Aurelius, by the way, has a penchant for buying the debt of tottering companies and suing the pants off of them to increase the value of its investment. The fund claims Energy Future has drained its struggling power-generation subsidiary of billions of dollars, enriching its directors, weakening the subsidiary and screwing its creditors. The low-interest loans the parent company has received violate a covenant requiring arm's-length dealings between it and its subsidiaries, Aurelius claims.

The hedge fund said as much back in 2011 when it went on a buying spree, snapping up the utility's bonds. Energy Future denied the allegations but nonetheless succeeded in getting a majority of its credit holders to waive the provision of the loan Aurelius claims was violated.
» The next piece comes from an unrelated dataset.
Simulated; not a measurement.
{"formula": "LaAsO4", "space_group": "I4_1/a", "property": "point defect", "of": {"defect": "Cl on O's site"}, "method": {"name": "DD-RSH-CAM supercell at one k-point, with the atoms held where r²SCAN left them after a search in PBEsol, and corrected for its size", "program": "VASP 6.6.1, with our DFT code for the band gap and the permittivities, and pydefect 0.10.1 for the correction", "known_error": "Seventeen donors' levels were 0.19 eV from measured ones on average, but the six deeper than 0.1 eV were 0.4 off and the worst 1.7."}, "notes": ["Charges from +1 to −1 were calculated, in a supercell of 60 atoms whose images lie 10.1 Å apart. There, at one mean-value k-point, away from Γ, VASP relaxed ten defect structures with PBEsol, and then, with r²SCAN, the best at each charge that the defect held. A relaxation stops, often at its first step in the second functional, once it is predicted to gain under 4 meV more in the first or 8 meV in the second, and that gain is counted. One that runs out of steps may have up to 50 meV left. The size correction (after Kumagai and Oba) uses a static permittivity of 12.6 to 15.5 by axis.", "Only the nearest neighbours are listed, so longer bonds may be left out.", "In our tests on nine oxides of Zn, Cd or main-group metals, DD-RSH-CAM's gap was always wider than the measured one, by 0.7 eV on average. So this gap may be too wide, and levels may lie nearer one edge or both than is given.", "The remaining notes are on the crystal's structure and ground state.", "A real form can lie above another if it is made at high pressure or temperature. DFT can also misrank two forms, as r²SCAN puts rutile above anatase, and hcp Co above bcc.", "The gap in r²SCAN is typically 20 to 30% too narrow, by our tests."], "caution": "Some of these results are doubtful; see the notes after them.", "structure": {"origin_choice": 2, "cell": {"a": 5.189, "c": 11.881}, "sites": [["La", "4a", 0, 0.25, 0.125], ["As", "4b", 0, 0.25, 0.625], ["O", "16f", 0.129, 0.0061, 0.7014]], "relaxed_in": "r²SCAN", "starting_structure": "a calculated one from the Materials Project"}, "values": {"host_band_gap_eV": 8.03, "stable_charges": [1, -1], "transition_levels": [{"charges": "+1/-1", "above_valence_band_eV": 5.51, "below_conduction_band_eV": 2.52}]}, "ground_state": {"method": "r²SCAN", "program": "our DFT code", "energy_above_hull_meV_per_atom": 8, "magnetic_order": "none"}, "notes_on_the_results": {"notes": ["VASP then ran DD-RSH-CAM on three of the defect's structures and on the perfect cell, with the atoms held. Those are the states that were stable in r²SCAN or might become so, and the hybrid hasn't tested any other charge. The valence-band top is the perfect cell's highest level, moved by r²SCAN's step from its k-point to the true top, and the gap of 8.0 eV is DD-RSH-CAM's by our DFT code. DD-RSH-CAM's share of exact exchange falls from 100% at short range to 27% at long range, which is the inverse of the crystal's electronic permittivity, and is half way between at 0.3 Å.", "As the Fermi level rises through the gap, the defect's charge goes from +1 to −1. (+1/−1) lies 5.51 eV above the valence-band top and 2.52 eV below the conduction-band bottom. It takes more than one electron at once (negative U), and there the charge 0 lies 0.34 eV higher.", "Counting from the valence-band top, the study from r²SCAN's energies, in HSE06's gap of 6.3 eV, has (+1/−1) at 4.01 eV. That puts (+1/−1) 2.26 eV below HSE06's conduction-band bottom.", "At a charge of +1, it has 1 As at 2.37 Å, 2 La at 2.81 Å and 4 O at 2.82 to 2.89 Å, where O had 1 As at 1.70 Å, 2 La at 2.51 to 2.54 Å and 4 O at 2.72 to 2.84 Å, and one As atom has moved 0.9 Å away from the defect's site. At a charge of −1, it has 1 As at 2.42 Å, 2 La at 2.75 to 2.78 Å and 1 O at 2.86 Å, where O had 1 As at 1.70 Å, 2 La at 2.51 to 2.54 Å and 1 O at 2.84 Å, and one As atom has moved 0.9 Å away from the defect's site.", "At a charge of −1, DD-RSH-CAM leaves a force of 1.1 eV/Å, net of any in the perfect cell, on an atom, so that state might gain up to some tenths of an eV by relaxing.", "Much of the conduction-band bottom lies on La, whose 4f levels r²SCAN misplaces, so the defect's levels are less sure than usual.", "The remaining notes are on the crystal's structure and ground state.", "The crystal lies 8 meV per atom above another structure of this formula, one from the Materials Project in space group P2_1/c."]}, "run_times": {"this_property": ["Our DFT code, r²SCAN DFPT permittivity and Born charges with their ground state (12 atoms, 75 k-points, further k-points of its own for the field's response): 8 s on 16 vCPUs (AMD EPYC).", "Our DFT code, RPA@r²SCAN dielectric matrix at one q-point with its ground state (12 atoms, 9 k-points, 667 empty bands, 150 eV screening cutoff): 13 s on 16 vCPUs (Intel Xeon).", "Our DFT code, DD-RSH-CAM single point (12 atoms, 32 k-points): 37 s on 16 vCPUs (Intel Xeon).", "Our DFT code, DD-RSH-CAM's screened stand-in single point with band energies (12 atoms, 32 k-points, bands at 4 k-points): 33 s on 16 vCPUs (AMD EPYC).", "Our DFT code, r²SCAN single point (12 atoms, 75 k-points): 8 s on 4 vCPUs (Intel Xeon).", "Our DFT code, HSE06 single point with band energies (12 atoms, 32 k-points, bands at 4 k-points): 36 s on 16 vCPUs (Intel Xeon).", "Our DFT code, r²SCAN single point with band energies (12 atoms, 128 k-points, bands at 4 k-points): 7 s on 4 vCPUs (Intel Xeon).", "Our DFT code, r²SCAN DFPT Γ-point phonons, permittivity and Born charges with their ground state (12 atoms, 75 k-points, further k-points of its own for the field's response): 13 s on 16 vCPUs (AMD EPYC).", "pydefect, finite-size charge corrections, 11 runs: 2 to 3 s each on 4 vCPUs (AMD EPYC), summing to 25 s.", "Its runs, timed or not, include those on the perfect crystal, and the semilocal search for the defect's structures."]}}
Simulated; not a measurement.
{"formula": "MgCuAgAu", "space_group": "P4/nmm", "property": "electric field gradients and quadrupole couplings", "method": {"name": "r²SCAN", "program": "dft", "known_error": "In our tests on 74 crystals, 83 quadrupole couplings of various elements lay typically 10% from the measured ones, and within 25% four times in five, though small ones can be far off."}, "notes": ["The gradients are for atoms at rest. Vzz is the tensor's principal value of largest size. A coupling is the size of eQVzz/h, for the isotope's tabulated quadrupole moment Q (Stone, IAEA, INDC(NDS)-0833, 2021). The gradients are calculated with harder PAW data than usual, which can change the gradients at elements other than Au by about a tenth.", "Spin–orbit coupling is left out, which can move the gradients at and beside Au. In our tests it moved some heavy elements' by next to nothing, and Bi's in Bi₂Se₃ by over half."], "caution": "Some of these results are doubtful; see the notes after them.", "structure": {"origin_choice": 2, "cell": {"a": 3.994, "c": 7.965}, "sites": [["Mg", "2c", 0.25, 0.25, 0.235], ["Cu", "2a", 0.75, 0.25, 0], ["Ag", "2b", 0.75, 0.25, 0.5], ["Au", "2c", 0.25, 0.25, 0.7767]], "relaxed_in": "r²SCAN", "starting_structure": "a calculated one from the Alexandria database"}, "values": {"sites": {"Mg": {"Vzz_1e21_V_per_m2": 0.45, "asymmetry": 0.0, "isotope": "25Mg", "quadrupole_coupling_size_MHz": 2.16, "highest_NQR_line_MHz": 0.648}, "Cu": {"Vzz_1e21_V_per_m2": 0.54, "asymmetry": 0.0, "isotope": "63Cu", "quadrupole_coupling_size_MHz": 2.86, "highest_NQR_line_MHz": 1.43}, "Ag": {"Vzz_1e21_V_per_m2": 1.52, "asymmetry": 0.0}}}, "ground_state": {"method": "r²SCAN", "program": "dft", "energy_above_hull_meV_per_atom": 66, "magnetic_order": "none"}, "notes_on_the_results": {"notes": ["By Löwdin's projections, Au's d orbitals hold 9.80 electrons, and dxy + dx²−y² − (dxz + dyz)/2 − dz² is +0.01, with z along the axis of Vzz. These counts move charge from anions to cations, so they compare only between sites with like neighbours, and to about 0.03 electron. A positive imbalance makes Vzz more positive, but uneven p orbitals, which aren't counted, often outweigh it.", "At Mg, Cu and Ag, a coarser mesh of k-points may change the gradient by up to a quarter, or by 0.04 × 10²¹ V/m² where it is small."]}, "run_times": {"this_property": ["r²SCAN single point with electric field gradients (8 atoms, 3,150 k-points, 800 eV cutoff): 18 s on 16 vCPUs (AMD EPYC).", "r²SCAN single point with electric field gradients (8 atoms, 1,440 k-points, 800 eV cutoff): 2.0 min on 4 vCPUs (Intel Xeon).", "r²SCAN single point (8 atoms, 648 k-points): 30 s on 4 vCPUs (Intel Xeon).", "Together these used 15 vCPU-minutes."]}}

Now Aurelius is taking the fight to court, citing a recent U.S. Securities and Exchange Commission filing that it says proves the Energy Future had no business getting loans with terms so favorable. "... Recent valuation analyses of [the power-generation subsidiary's] business indicate that the principal amount of its outstanding debt currently exceeds its enterprise value."

In other words, Aurelius says the subsidiary was upside-down when it made "fraudulent transfers" worth billions to Energy Future.

The subsidiary, which includes power generator Luminant, is upside-down, of course, because the value of its fleet of coal-fired power plants has depreciated considerably. A glut of natural gas has driven down the price of electricity. That cut into the profit margin Energy Future needed to handle the debt it assumed after being taken private in 2007 during the biggest leveraged buyout in history.

Since then, its quarterly reports have been splashed with red ink. Last year alone, the company logged a $3.36 billion net loss. Analysts believe the company is headed to bankruptcy court, and soon. Now it has to contend with Aurelius, known as a dogged litigator. The hedge fund says the missing interest on those allegedly sweet intra-company loans is worth $725 million.